In his Décomposition du Marxisme (1908)8 Sorel agrees with the thesis (indeed states it more emphatically than Bernstein himself) that Capitalism had not failed at all. More than that, the progress of capitalist production and of its inevitable concomitant, trade unionism, had not only raised the workers' standard of life but also blunted the edge of Class War, since collective bargaining had turned the workers into partners of management rather than enemies thereof. In the early days of the Industrial Revolution it was the financiers and usurers, totally ignorant of the problems of technology, who laid down the law for industrialists and engineers; while at the same time the workers, stupid brutes, snatched away from the plough or artisan workshop, had to be kept in line with the help of brutal methods. But in the meantime technologically-trained employers had come into their own, and workers had learned to handle the machine and even to like it. Capitalism had evolved sufficient powers of adjustment to cope with passing crises. There were, thus, no technological or social-economic reasons for interfering with the workings of capitalism. Not even in the sphere of salaries and wages, since a rough kind of justice of reward proportionate to contribution was being realised by capitalism. Socialism was not going to change that, because in this respect, Marxism, Sorel claims, was closer to the Manchester School than to the "justice"-obsessed Utopians of the earlier days (who thought in terms of fool-proof blue-prints and perfect egalitarian justice, consciously and artificially contrived, and not of the workings of the mechanism of production).
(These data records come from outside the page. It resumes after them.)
Y 9.7 4.218 15.975
O 6.63 7.364 15.961
O 3.738 3.151 16.099
O 3.578 6.97 16.079
Hf 5.618 9.224 16.137
O 0.569 2.619 16.387
O 3.857 10.184 16.352
O 8.911 7.956 17.162
Yb 3.848 1.458 17.625
O 5.873 2.764 17.607
O 2.218 5.348 17.715
O 5.869 0.144 17.803
O 8.819 2.872 17.787
O 2.082 8.195 17.796
O 8.973 0.325 17.918
O 8.863 5.478 17.86
O 5.444 5.555 17.866
Hf 7.191 6.831 17.933
O 5.372 8.133 17.909
O 1.867 0.56 17.956
Hf 0.128 1.595 17.956
Y 0.332 6.804 18.077
Hf 3.719 6.933 18.201
Hf 7.328 1.568 18.352
O 3.687 3.115 19.159
O 0.413 3.108 19.26
Hf 5.5 4.171 19.322
O 7.388 8.297 19.33
Hf 2.078 4.248 19.448
Hf 8.944 4.22 19.412
Hf 9.04 9.504 19.445
Hf 1.985 9.584 19.361
O 0.184 8.423 19.492
Hf 5.444 9.481 19.47
O 3.699 8.335 19.704
O 3.861 0.337 19.75
O 7.224 3.031 19.761
O 7.22 5.568 19.791
O 7.245 0.31 19.945
O 0.2 0.391 19.906
O 0.266 5.53 19.864
O 3.741 5.602 19.866
O 2.007 4.443 21.508
O 5.511 4.435 21.511
O 9.007 4.438 21.508
O 2.002 9.689 21.507
O 5.509 9.686 21.513
O 8.999 9.689 21.511
O 2.008 1.713 21.709
O 5.508 1.71 21.716
O 9.006 1.714 21.711
O 2.006 6.966 21.693
O 5.505 6.96 21.701
O 9.003 6.963 21.697
Hf 0.255 0.599 21.997
Hf 3.756 0.599 22.003
Hf 7.257 0.596 22.004
Hf 0.254 5.848 21.985
Hf 3.753 5.846 21.991
Hf 7.255 5.844 21.991
Hf 2.008 3.185 23.093
Hf 5.509 3.181 23.098
Hf 9.009 3.184 23.095
Hf 2.004 8.429 23.087
Hf 5.506 8.427 23.091
Hf 9.004 8.428 23.09
O 0.259 2.033 23.524
O 3.757 2.033 23.53
O 7.259 2.031 23.532
O 0.257 4.474 23.459
O 3.755 4.472 23.463
O 7.26 4.472 23.466
O 0.256 7.278 23.513
O 3.752 7.277 23.517
O 7.254 7.275 23.518
O 0.251 9.718 23.462
O 3.75 9.717 23.465
O 7.253 9.716 23.471

A slab (Hf24O108Si24Y6Yb2), relaxed in r2SCAN:
164
Lattice="10.5 0 0 0 10.5 0 0 0 29" pbc="T T F"
O 4.432 2.27 5.03
O 1.666 3.479 5.147
O 6.175 0.134 5.315
O 7.003 2.709 5.447
O 9.395 3.806 5.374
O 8.606 9.774 5.699
Si 5.783 1.675 5.757
Si 3.135 2.977 5.763
O 7.207 5.324 5.99
O 6.801 7.912 5.972
O 0.163 8.031 6.021
Si 0.353 3.848 6.098
Si 7.929 3.869 6.1
Si 7.053 9.508 6.141
O 0.58 0.2 6.255
O 3.737 4.37 6.328
Si 10.016 9.482 6.438
O 2.503 6.864 6.474
O 0.433 5.36 6.715
O 2.725 1.775 6.768
Si 6.63 6.561 6.877
Si 0.928 6.899 6.928
Si 3.577 5.791 7.074
O 0.365 2.667 7.245
O 5.041 6.431 7.165
Si 1.262 1.297 7.258
O 5.627 1.62 7.391
O 8.175 3.65 7.687
O 6.676 9.743 7.714
O 9.646 9.429 8.006
O 7.392 6.573 8.321
Si 6.426 0.661 8.449
O 2.892 5.455 8.505
O 0.65 7.372 8.483
O 1.536 0.612 8.687
O 7.923 1.244 8.712
Si 8.079 2.859 9.083
Si 10.139 8.426 9.189
O 4.028 3.187 9.649
O 5.495 0.845 9.77
Si 3.064 4.505 9.837
Si 7.436 7.199 9.812
O 6.695 3.163 9.912
O 9.373 3.38 9.906
O 9.032 7.517 9.951
Si 1.191 0.283 10.253
Si 5.3 2.384 10.309
O 1.565 4.008 10.282
O 0.254 9.441 10.279
O 6.613 5.986 10.525
O 6.743 8.516 10.525
O 0.425 1.593 10.808
Si 0.221 3.202 10.831
O 3.889 5.459 10.893
O 2.342 10.444 11.341
Si 5.327 5.869 11.526
O 5.11 2.312 11.913
Si 6.594 8.215 12.169
O 10.336 3.689 12.32
O 5.241 7.29 12.32
O 5.881 4.727 12.506
O 7.961 7.384 12.557
Si 1.993 10.223 12.964
Si 5.171 3.399 13.118
O 0.726 9.155 13.132
Y 8.963 5.412 13.197
O 6.591 9.45 13.192
O 3.676 3.796 13.544
Y 9.05 9.248 13.476
O 1.536 1.149 13.581
O 3.14 9.393 13.761
Hf 0.076 2.421 14.226
O 9.445 0.681 14.333
O 6.152 2.975 14.307
O 8.755 3.444 14.417
O 10.105 6.591 14.468
O 1.359 3.838 14.759
Si 2.835 4.423 14.797
Y 1.551 7.848 14.8
O 7.393 5.431 14.852
O 2.768 6.046 14.897
Y 5.06 9.303 14.998
Si 7.319 3.807 15.126
O 9.284 8.84 15.512
Hf 10.13 0.06 16.215
O 4.167 0.315 16.195
O 0.064 2.046 16.238
O 3.673 4.133 16.164
Y 8.535 6.826 16.199
O 3.558 8.114 16.267
O 6.678 8.334 16.44
O 1.198 9.341 16.499
O 7.031 3.487 16.647
Yb 3.426 6.128 17.149
Hf 3.084 9.723 17.401
Y 3.598 2.614 17.734
O 9.135 5.082 17.712
O 2.072 1.05 18.003
O 9.518 10.134 18.016
Yb 10.406 3.348 18.119
O 5.319 6.637 18.131
O 1.472 6.833 18.066
O 5.507 1.56 18.232
O 8.696 7.569 18.345
O 8.663 2.118 18.443
Hf 6.54 8.27 18.414
Hf 6.859 3.024 18.547
O 2.056 4.187 18.453
O 4.777 9.394 18.68
O 4.92 4.007 18.834
Hf 0.178 8.464 18.755
O 2.061 9.219 19.148
Hf 8.807 5.827 19.611
O 7.168 9.847 19.561
Hf 5.405 0.448 19.837
Hf 8.825 0.579 19.768
O 7.23 4.569 19.787
Hf 1.586 5.643 19.758
Hf 1.622 0.527 19.908
O 10.359 4.571 19.929
Hf 5.374 5.619 19.86
O 0.078 1.807 20.199
O 3.478 6.371 20.183
O 6.908 7.059 20.218
O 10.392 9.766 20.247
O 3.525 1.388 20.258
O 6.985 1.759 20.345
O 0.025 7.074 20.253
O 1.754 0.534 21.938
O 5.255 0.538 21.938
O 8.762 0.534 21.939
O 1.753 5.784 21.939
O 5.252 5.787 21.937
O 8.761 5.786 21.939
O 1.753 3.062 22.134
O 5.25 3.065 22.131
O 8.751 3.063 22.136
O 1.75 8.312 22.138
O 5.25 8.314 22.135
O 8.747 8.312 22.137
Hf 0.002 1.949 22.422
Hf 3.501 1.951 22.422
Hf 7 1.953 22.423
Hf -0.001 7.199 22.425
Hf 3.499 7.202 22.424
Hf 6.998 7.201 22.425
Hf 1.753 4.536 23.523
Hf 5.251 4.537 23.522
Hf 8.754 4.536 23.523
Hf 1.751 9.787 23.524
Hf 5.251 9.787 23.523
Hf 8.751 9.786 23.524
O 0.003 0.58 23.896
O 3.5 0.582 23.895
O 7.003 0.581 23.893
O 0.002 3.39 23.946
O 3.503 3.39 23.948
O 6.999 3.391 23.947
O 0.003 5.831 23.898
O 3.501 5.832 23.896
O 7.002 5.83 23.894
O 3.501 8.642 23.949
O 10.498 8.639 23.948
O 6.997 8.64 23.951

If this be so, then why Revolution at all? The question is especially insistent as Sorel has no sympathy at all with what he regards as the modern version of a Jacquerie—the envious desire of the poor to redistribute property for the sake of equality? And if the Revolution is an absolute imperative, for moral or other reasons, are we not thrown back upon the idea of a putschist seizure of political power for the purpose of imposing the socialist order by violence and ukase—in a word, "Blanquism"? Sorel will not give up the Revolution, but he will reject Blanquism, and this on quite original (though mistaken) grounds. Blanquism—he claims—did not really envisage the uprising of a class, but the arrogation of the revolutionary mission by a political party, in fact by bourgeois intellectuals, who shared neither the needs and the way of life nor the real aspirations of the genuine workers. We reach here the nodal point already foreshadowed in Sorel's theory of revolutionary syndicalism based on the idea of violence. Sorel sees the proletariat—organised in syndicats—not as paupers fighting for "a larger share of the cake" but as the force predestined by history to enthrone a new civilisation and a heroic morality on the ruins of the decaying bourgeois world. The authenticity of this force and singleness of its purpose were—as said before—vitiated and distorted by professional politicians, intellectuals, and by the corrupting effects of parliamentary party politics. Sorel believes he is fighting for a return to "the true Marx." He tries to depict Marx as a prophet of the embattled class and the enemy of party politics. He fails to mention the relevant passages in the Communist Manifesto as well as the famous article 7a of the general Rules of the International—"the proletariat can act as a class only by constituting itself as a distinct political party." But he quotes with fervent approval the concluding passage in The Poverty of Philosophy, Marx's famous tract against Proudhon,
The antagonism between the proletariat and the bourgeoisie is a struggle of a class against class, a struggle which carried to its highest expression is a total revolution .. . the clash of body with body, as its final denouement .. . . combat or death: bloody struggle or extinction. ... It is in this form that the question is inexorably put.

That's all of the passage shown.